Research platforms

Gulliver:

A test-bed for developing, demonstrating and prototyping vehicular systems

Advancements within the study of vehicular systems are critical to, among other things, the progress toward driverless navigating capabilities, improved safety, reduction of energy consumption, and minimization of CO2 omission. Current limitations facing vehicular systems do not allow operation on public roads, as the risk of causing severe damage cannot be excluded with sufficient certainty. High costs associated with testing of full-scale vehicular systems also keep a broad range of universities, public research and engineering institutes out of the development and prototyping. The Gulliver project studies vehicular systems of low cost miniature vehicles that use wireless communication on a larger scale open source test-bed.

Renaissance:

A Self-Stabilizing Distributed SDN Control Plane.

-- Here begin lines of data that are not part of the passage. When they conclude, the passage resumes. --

DFT results

wurtzite CdSe (P63mc)
functional: PBE
C13: 31.18 GPa
C33: 74.94 GPa
C44: 12.86 GPa
Poisson's ratio from the Hill-averaged bulk and shear moduli: 0.352
vL (polycrystal): 3.486 km s⁻¹
polycrystalline transverse sound velocity: 1.666 km s⁻¹
measured: C13 39.26 GPa (single crystal, 300 K), C33 84.51 GPa (wurtzite, single crystal, 298 K, adiabatic), C44 13.2 GPa, Poisson's ratio 0.37, longitudinal speed of sound 3.86 km/s (300 K), transverse speed of sound 1.59 km/s

AgS3Ta (R3c)
functional: PBE
C13: 46.75 GPa
C33: 87.06 GPa
C44: 12.42 GPa
Poisson's ratio from the Hill-averaged bulk and shear moduli: 0.377
vL (polycrystal): 3.868 km s⁻¹
polycrystalline transverse sound velocity: 1.716 km s⁻¹

BiSbSe3 (R3m)
functional: r²SCAN+D3(BJ)
C13: 19.65 GPa
C33: 37.40 GPa
C44: 19.61 GPa
Poisson's ratio from the Hill-averaged bulk and shear moduli: 0.243

NNbTa (P3m1)
functional: PBE
C13: 193.6 GPa
C33: 416.8 GPa
C44: 112.9 GPa
orientationally averaged unscreened plasma frequency: 5.845 eV
basal-plane Drude plasma energy ħω_p: 5.613 eV
ωp ∥ c: 6.284 eV

tetragonal NbRu
functional: PBEsol
C13: 211.4 GPa
C33: 341.4 GPa
C44: 54.50 GPa
Poisson's ratio from the Hill-averaged bulk and shear moduli: 0.395
vL (polycrystal): 5.650 km s⁻¹
polycrystalline transverse sound velocity: 2.357 km s⁻¹

IK3S (R3)
functional: r²SCAN+D4
C13: 9.79 GPa
C33: 15.80 GPa
C44: 8.29 GPa
Poisson's ratio from the Hill-averaged bulk and shear moduli: 0.305
vL (polycrystal): 3.003 km s⁻¹
polycrystalline transverse sound velocity: 1.592 km s⁻¹

Ru
functional: PBEsol
C13: 187.8 GPa
C33: 714.2 GPa
C44: 207.9 GPa
Poisson's ratio from the Hill-averaged bulk and shear moduli: 0.238
vL (polycrystal): 7.116 km s⁻¹
polycrystalline transverse sound velocity: 4.172 km s⁻¹
measured: C13 167.4 GPa (hexagonal, single crystal, 293 K, ultrasonic), C33 624 GPa, C44 181 GPa, Poisson's ratio 0.25 (hcp), longitudinal speed of sound 6530 m/s, or 6.53 km/s (hcp, 293 K), transverse speed of sound 3740 m/s (hcp)

Al2InP2Sb (P3m1)
functional: PBE
C13: 31.65 GPa
C33: 123.6 GPa
C44: 28.77 GPa
Poisson's ratio from the Hill-averaged bulk and shear moduli: 0.267
HV (empirical estimate): 5.067 GPa
vL (polycrystal): 5.260 km s⁻¹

Simulation summary

Pd$_{5}$MgAs [P4/mmm] was studied in r²SCAN, where its colour CIELAB (L*) equals 82, its colour CIELAB (a*) equals 2, its colour CIELAB (b*) equals 3 and its colour CIELAB (C*) equals 4. Within r²SCAN, AlAu$_{4}$ [Cmmm] is found to have a colour CIELAB (L*) of 91, a colour CIELAB (a*) of -3, a colour CIELAB (b*) of 8 and a colour CIELAB (C*) of 9. Within r²SCAN, Sn$_{6}$V$_{6}$Nb [P6/mmm] is found to have a colour CIELAB (L*) of 76, a colour CIELAB (a*) of -1, a colour CIELAB (b*) of 4 and a colour CIELAB (C*) of 4. Within r²SCAN, Y2AgSn3 [Fmmm] is found to have a colour CIELAB (L*) of 82, a colour CIELAB (a*) of 1, a colour CIELAB (b*) of 4 and a colour CIELAB (C*) of 4.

* PbMgGa2O4(OH)4 (P-1): HSE06+D3 calculated bandgap 3.56 eV
* Zn2Ga4Se5S3 (P21): r2SCAN+rVV10 Eb (hydrogenic donor) 29.6 meV, hydrogenic donor radius 25.5 angstrom, static dielectric constant for point-charge screening 9.5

By introducing programmability, automated verification, and innovative debugging tools, Software-Defined Networks (SDNs) are poised to meet the increasingly stringent dependability requirements of today’s communication networks. However, the design of fault-tolerant SDNs remains an open challenge. This paper considers the design of dependable SDNs through the lenses of self-stabilization - a very strong notion of fault-tolerance. In particular, we develop algorithms for an in-band and distributed control plane for SDNs, called Renaissance, which tolerate a wide range of (concurrent) controller, link, and communication failures. Our self-stabilizing algorithms ensure that after the occurrence of an arbitrary combination of failures, (i) every non-faulty SDN controller can eventually reach any switch in the network within a bounded communication delay (in the presence of a bounded number of concurrent failures) and (ii) every switch is managed by at least one non-faulty controller. We evaluate Renaissance through a rigorous worst-case analysis as well as a prototype implementation (based on OVS and Floodlight), and we report on our experiments using Mininet.